I am still recovering from the Read-A-Thon (and settling down after the honeymoon), so much so that I haven’t had time to follow up on anything, either comments, new blogs I discovered, new posts, or even my new blog appearance. But I don’t want this new adventure to be over before even it’s started. And I hope this will be the first of many new posts (hopefully).
Now, while this blog will be about reading and books, and things correlated, I do not plan to do formal reviews — I’m not too good at that. So I guessed that I could summarize here my thoughts about the books I read for the Read-A-Thon — this is as good a review as you’ll probably ever get from me. Here we go.

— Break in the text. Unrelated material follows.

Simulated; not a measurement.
{"material": "Pm-3m Sc₃InN(100) on Pm-3m ScPt(110)", "family": "joints between two conductors", "design": {"substrate": "ScPt", "film": "Sc3InN", "fit": 1}, "method": "One abrupt interface between two stoichiometric slabs in vacuum, at 0 K, with the film strained to the substrate. Each crystal was relaxed beforehand in r²SCAN+rVV10 in VASP. The learned potential PET-MAD ranked its faces and endings, and with D3 chose the arrangement, and but for a ferromagnet set the film's thinning and inner displacements and each slab's far face, which DFT holds as they are. r²SCAN+rVV10 in our DFT code (PAW, 480 eV, dipole correction) relaxed up to 6 Å on each side of the interface, and the same atoms of each slab alone, for up to three pairs of endings. The values are those of the pair with the highest work of separation less what its two cuts cost in the potential.", "check_against_measurements": {"summary": "The works were compared with published values for 30 pairs. The 6 pairs of solid elements, whose values rest on estimated surface energies, were 0.27 J/m² off (root mean square), but the 24 of a metal on a carbide, nitride or boride, mostly measured as liquid drops and then raised by 28% (the median by which the solid metals' calculated surface energies exceed their liquids' measured surface tensions), were 1.3 J/m² too high on average, and their differences hardly beat predicting none (1.15 against 1.26 J/m²). The work functions of 41 faces, nearly all of elements, were 0.31 eV off, and 0.11 eV too low on average. Works between other compounds, and the distance, are unchecked. About a fifth of the library was added after this comparison: most of its magnets, ordered alloys and semimetals, every crystal of over 24 atoms, and those with Pr, Nd or a noble gas.", "properties": {"work of separation": {"bar": "missed, with an error in a change of 1.18 J/m², against a bar of 0.45 and 1.44 for predicting no change", "least_change_taken_as_resolved": "1.45 J/m²"}, "contact potential": {"bar": "missed, with an error in a change of 0.41 eV, against a bar of 0.30 and 0.82 for predicting no change", "least_change_taken_as_resolved": "0.45 eV"}}}, "known_limit": "Where a line on other endings gives only their values, their warnings weren't printed. Such an ending may have a field, charge in its bands, next to no gap or rearranged atoms, as about half of those in a test of junctions did.", "warnings": ["Nothing tests whether the two crystals would react, or whether this interface could be grown. Other faces, endings or oxygen contents can give very different values."], "substrate": {"formula": "ScPt", "space_group": "Pm-3m", "lattice_lengths_A": [3.282, 3.282, 3.282], "face": "(110)", "cells_in_the_ending": 1, "outer_planes_before_relaxing": "ScPt, ScPt at 2.3 Å", "bare_work_function_eV": 3.69}, "film": {"formula": "Sc3InN", "space_group": "Pm-3m", "lattice_lengths_A": [4.453, 4.453, 4.453], "face": "(100)", "cells_in_the_ending": 1, "outer_planes_before_relaxing": "Sc₂N, ScIn at 2.2 Å", "bare_work_function_eV": 3.4}, "fit": "3 cells of Sc₃InN(100) on 4 of ScPt(110), with [011] along [001], in 60.9 Å² and 85 atoms; the film is strained by +4.2% and −1.7% in the plane and −0.6% along its normal", "values": {"work_of_separation_J_per_m2": 2.51, "shortest_distance_across_A": 2.38, "contact_potential_eV": -0.29}, "standard_errors": {}, "definitions": {"work_of_separation_J_per_m2": "The energy to part the interface into two relaxed slabs, with the film still strained.", "shortest_distance_across_A": "The shortest distance between an atom of the substrate and one of the film.", "contact_potential_eV": "The film's work function less the substrate's, on the bare faces that join."}, "search": ["the learned potential PET-MAD, with D3's dispersion, relaxed 32 placings of 2 pairs of endings, and has a work of separation of 2.75 J/m² for this one", "ScPt ends, before relaxing and in one cell of its face, in ScPt, ScPt at 2.3 Å", "Sc₃InN ends, before relaxing and in one cell of its face, in Sc₂N, ScIn at 2.2 Å"], "other_endings": ["in the same DFT with Sc₃InN ending in ScIn, Sc₂N at 2.2 Å, which ranks 0.34 J/m² behind: contact potential −0.07 eV and work of separation 2.17 J/m²"], "bonding": "shortest distance across 2.38 Å (N–Sc, the film's atom first); contacts within 1.17 times their covalent radii and 0.7 Å of both atoms' shortest: N–Sc 3.3 per nm² at 2.38 Å, Sc–Pt 9.8 per nm² at 2.64–2.93 Å, Sc–Sc 6.6 per nm² at 3.24–3.25 Å", "structure": {"cell_A": [[-6.564, 0.0, 0.0], [-3.282, -9.283, 0.0], [0.0, 0.0, 35.84]], "symbols": "Sc Pt Sc Pt Sc Pt Sc Pt Sc Pt Sc Pt Sc Pt Sc Pt Sc Pt Sc Pt Sc Pt Sc Pt Sc Pt Sc Pt Sc Pt Sc Pt Sc Pt Sc Pt Sc Pt Sc Pt Sc In Sc Sc N Sc In Sc Sc N Sc In Sc Sc N Sc In Sc Sc N Sc In Sc Sc N Sc In Sc Sc N Sc In Sc Sc N Sc In Sc Sc N Sc In Sc Sc N", "substrate_atoms": 40, "positions_from_the_learned_potential_A": [[-6.56, -4.65, 6.55], [-4.92, -2.33, 6.81], [-6.56, -2.33, 8.89], [-4.93, -4.65, 8.85], [-6.56, -4.64, 11.18], [-4.92, -2.32, 11.18], [-6.56, -2.33, 13.6], [-4.97, -4.61, 13.47], [-6.56, -4.86, 15.98], [-5.04, -2.33, 15.85], [-3.28, -4.65, 6.55], [-1.64, -2.33, 6.81], [-3.28, -2.33, 8.89], [-8.21, -4.65, 8.85], [-3.28, -4.64, 11.18], [-1.64, -2.32, 11.18], [-3.28, -2.32, 13.59], [-8.16, -4.61, 13.48], [-3.28, -4.72, 15.72], [-1.52, -2.32, 15.85], [-3.28, -0.01, 6.55], [-4.92, -6.97, 6.81], [-6.56, -6.97, 8.89], [-1.64, -0.01, 8.85], [-3.28, 0.0, 11.18], [-4.92, -6.96, 11.18], [-6.56, -6.97, 13.34], [-1.59, -0.03, 13.48], [-6.56, -9.21, 15.71], [-4.92, -6.96, 15.42], [-6.56, -0.01, 6.55], [-8.2, -6.97, 6.81], [-3.28, -6.97, 8.89], [-4.93, -0.01, 8.85], [0.0, 0.0, 11.18], [-8.21, -6.96, 11.18], [-3.28, -6.95, 13.34], [-4.97, -0.04, 13.48], [-3.28, -9.07, 15.98], [-8.2, -6.96, 15.42], [-3.28, -8.52, 29.29], [-6.56, -8.52, 29.19], [-8.2, -6.98, 27.14], [-4.92, -0.79, 27.14], [-3.28, -8.53, 27.14], [-3.28, -8.52, 24.94], [-6.56, -8.52, 24.9], [-8.2, -6.97, 22.74], [-4.92, -0.79, 22.74], [-3.28, -8.52, 22.74], [-3.28, -8.5, 20.46], [-6.56, -8.49, 20.5], [-8.2, -6.98, 18.05], [-4.86, -0.85, 18.32], [-3.28, -8.64, 18.25], [-3.28, -2.33, 29.29], [-6.56, -2.33, 29.19], [-1.64, -0.79, 27.14], [-1.64, -3.88, 27.14], [-3.28, -2.34, 27.14], [-3.28, -2.33, 24.94], [-6.56, -2.33, 24.9], [-1.64, -0.79, 22.74], [-1.64, -3.88, 22.74], [-3.28, -2.33, 22.74], [-3.28, -2.33, 20.63], [-6.56, -2.33, 20.57], [-1.69, -0.85, 18.32], [-1.7, -3.82, 18.34], [-3.28, -2.34, 18.58], [-6.56, -5.43, 29.29], [-3.28, -5.43, 29.19], [-4.92, -3.88, 27.14], [-4.92, -6.97, 27.14], [-6.56, -5.43, 27.14], [-6.56, -5.43, 24.94], [-3.28, -5.43, 24.9], [-4.92, -3.88, 22.74], [-4.92, -6.97, 22.74], [-6.56, -5.43, 22.74], [-6.56, -5.45, 20.46], [-3.28, -5.45, 20.51], [-4.87, -3.82, 18.34], [-4.92, -6.97, 18.05], [-6.57, -5.31, 18.26]], "relaxed_positions_A": [[-6.56, -4.65, 6.55], [-4.92, -2.33, 6.81], [-6.56, -2.33, 8.89], [-4.93, -4.65, 8.85], [-6.56, -4.64, 11.18], [-4.92, -2.32, 11.18], [-6.56, -2.32, 13.61], [-4.96, -4.61, 13.46], [-6.56, -4.83, 15.97], [-5.03, -2.33, 15.84], [-3.28, -4.65, 6.55], [-1.64, -2.33, 6.81], [-3.28, -2.33, 8.89], [-8.21, -4.65, 8.85], [-3.28, -4.64, 11.18], [-1.64, -2.32, 11.18], [-3.28, -2.32, 13.55], [-8.17, -4.61, 13.45], [-3.28, -4.71, 15.69], [-1.54, -2.31, 15.84], [-3.28, -0.01, 6.55], [-4.92, -6.97, 6.81], [-6.56, -6.97, 8.89], [-1.64, -0.01, 8.85], [-3.28, 0.0, 11.18], [-4.92, -6.96, 11.18], [-6.56, -6.96, 13.36], [-1.61, -0.03, 13.46], [-6.56, -9.21, 15.68], [-4.92, -6.96, 15.47], [-6.56, -0.01, 6.55], [-8.2, -6.97, 6.81], [-3.28, -6.97, 8.89], [-4.93, -0.01, 8.85], [0.0, 0.0, 11.18], [-8.21, -6.96, 11.18], [-3.28, -6.96, 13.36], [-4.96, -0.03, 13.46], [-3.28, -9.1, 15.97], [-8.21, -6.96, 15.47], [-3.28, -8.52, 29.33], [-6.56, -8.52, 29.24], [-8.2, -6.97, 27.18], [-4.92, -0.78, 27.18], [-3.28, -8.52, 27.18], [-3.28, -8.52, 24.98], [-6.56, -8.52, 24.94], [-8.2, -6.97, 22.78], [-4.92, -0.78, 22.78], [-3.28, -8.52, 22.78], [-3.28, -8.5, 20.51], [-6.56, -8.5, 20.55], [-8.2, -6.97, 18.11], [-4.88, -0.84, 18.35], [-3.28, -8.62, 18.3], [-3.28, -2.33, 29.33], [-6.56, -2.33, 29.24], [-1.64, -0.78, 27.18], [-1.64, -3.88, 27.18], [-3.28, -2.33, 27.18], [-3.28, -2.33, 24.98], [-6.56, -2.33, 24.94], [-1.64, -0.78, 22.78], [-1.64, -3.88, 22.78], [-3.28, -2.33, 22.78], [-3.28, -2.33, 20.65], [-6.56, -2.33, 20.59], [-1.68, -0.84, 18.36], [-1.68, -3.81, 18.36], [-3.28, -2.33, 18.59], [-6.56, -5.42, 29.33], [-3.28, -5.42, 29.24], [-4.92, -3.88, 27.18], [-4.92, -6.97, 27.18], [-6.56, -5.43, 27.18], [-6.56, -5.42, 24.98], [-3.28, -5.42, 24.94], [-4.92, -3.88, 22.78], [-4.92, -6.97, 22.78], [-6.56, -5.42, 22.78], [-6.56, -5.44, 20.51], [-3.28, -5.44, 20.55], [-4.88, -3.81, 18.36], [-4.92, -6.97, 18.11], [-6.56, -5.32, 18.3]], "largest_force_eV_per_A": 0.009}, "run_times": ["structure search with the learned potential PET-MAD and D3 (85 atoms): 116 s on 16 vCPUs (AMD EPYC).", "r²SCAN+rVV10 relaxation of a slab in our DFT code, 5 runs (40 to 85 atoms): 22 to 343 s each on 16 vCPUs (AMD EPYC, Intel Xeon).", "r²SCAN+rVV10 single point of a slab in our DFT code, 5 runs (40 to 85 atoms): 35 to 177 s each on 16 vCPUs (AMD EPYC, Intel Xeon)."]}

Douglas Adams, So Long, and Thanks for all the Fish
Adams rules! The more I read his works, the more I believe this is the case, as his writing is always hilarious, laughing-out-loud funny. Still, this things went downwards since the original Hitchhiker’s Guide to the Galaxy and I feel that too many story threads were abandoned along the way, and too many things got no explanation in this last book. (I know there’s more of it, but four books is what I’ve read so far.)
A nice bit:
“Life,” he said, “is like a grapefruit.”
“Er, how so?”
“Well, it’s sort of orangy-yellow and dimpled on the outside, wet and squidgy in the middle. It’s got pips inside, too. Oh, and some people have half a one for breakfast.”
And another one:
“This is an important announcement. This is flight 121 to Los Angeles. If your travel plans do not include Los Angeles, now would be a perfect time to disembark.”
Neil Gaiman, Smoke and Mirrors
Most of what I’ve written about Douglas Adams applies to Gaiman as well. Gaiman rules! Still, I prefer his novels to his short stories, which tend to be too somber and disturbing for me.
It was most interesting to read Gaiman and Adams so close to each other, because I kept finding cross-references between them.
A nice bit:
The doorbell rang.
Mrs. Whitaker answered the door. It was a young man with shoulder-length hair so fair it was almost white, wearing gleaming silver armor, with a white surcoat.
“Hello,” he said.
“Hello,” said Mrs. Whitaker.
“I’m on a quest,” he said.
“That’s nice,” said Mrs. Whitaker, noncommittally.
“Can I come in?” he asked.
Mrs. Whitaker shook her head. “I’m sorry, I don’t think so,” she said.
“I’m on a quest for the Holy Grail,” the young man said. “Is it here?”
“Have you got any identification?” Mrs. Whitaker asked. She knew that it was unwise to let unidentified strangers into your home when you were elderly and living on your own.Handbags get emptied, and worse than that.
The young man went back down the garden path. His horse, a huge grey charger, big as a shire-horse, its head high and its eyes intelligent, was tethered to Mrs Whitaker’s garden gate. The knight fumbled in the saddlebag and returned with a scroll.
It was signed by Arthur, King of All Britons, and charged all persons of whatever rank or station to know that here was Galaad, Knight of the Table Round, and that he was on a Right High and Noble Quest. There was a drawing of the young man below that. It wasn’t a bad likeness.
Mrs Whitaker nodded. She had been expecting a little card with a photograph on it, but this was far more impressive.
“I suppose you had better come in,” she said.
They went into her kitchen. She made Galaad a cup of tea, then she took him into the parlour.
Galaad saw the Grail on her mantelpiece, and dropped to one knee.
Antonio Tabucchi, Donna di Porto Pim
The best thing I can say about this book: it was interesting to read just after our vacation in the Azores, to realize how much things have changed. The best thing I can say about the author: read Pereira Declares, that’s a great book. I mean it (and I loved it way before I thought about living in Portugal).
There are some bits I would like to share, but they’re in Italian, so I’ll pass.
Philippe Delerm, La bulle de Tiepolo
I must admit I didn’t enjoy this one at all. It is mainly a treatise about the value of art and artists (painters and writers) camouflaged as a novel. Again, the best thing I can say about the author: read We Could Almost Eat Outside: An appreciation of life’s small pleasures, that’s a good book.
And again, I’m not going to attempt a translation from French to English for the nice bits of this (sorry).
I’ll try and see if I can talk Husband into writing his thoughts about the books he read!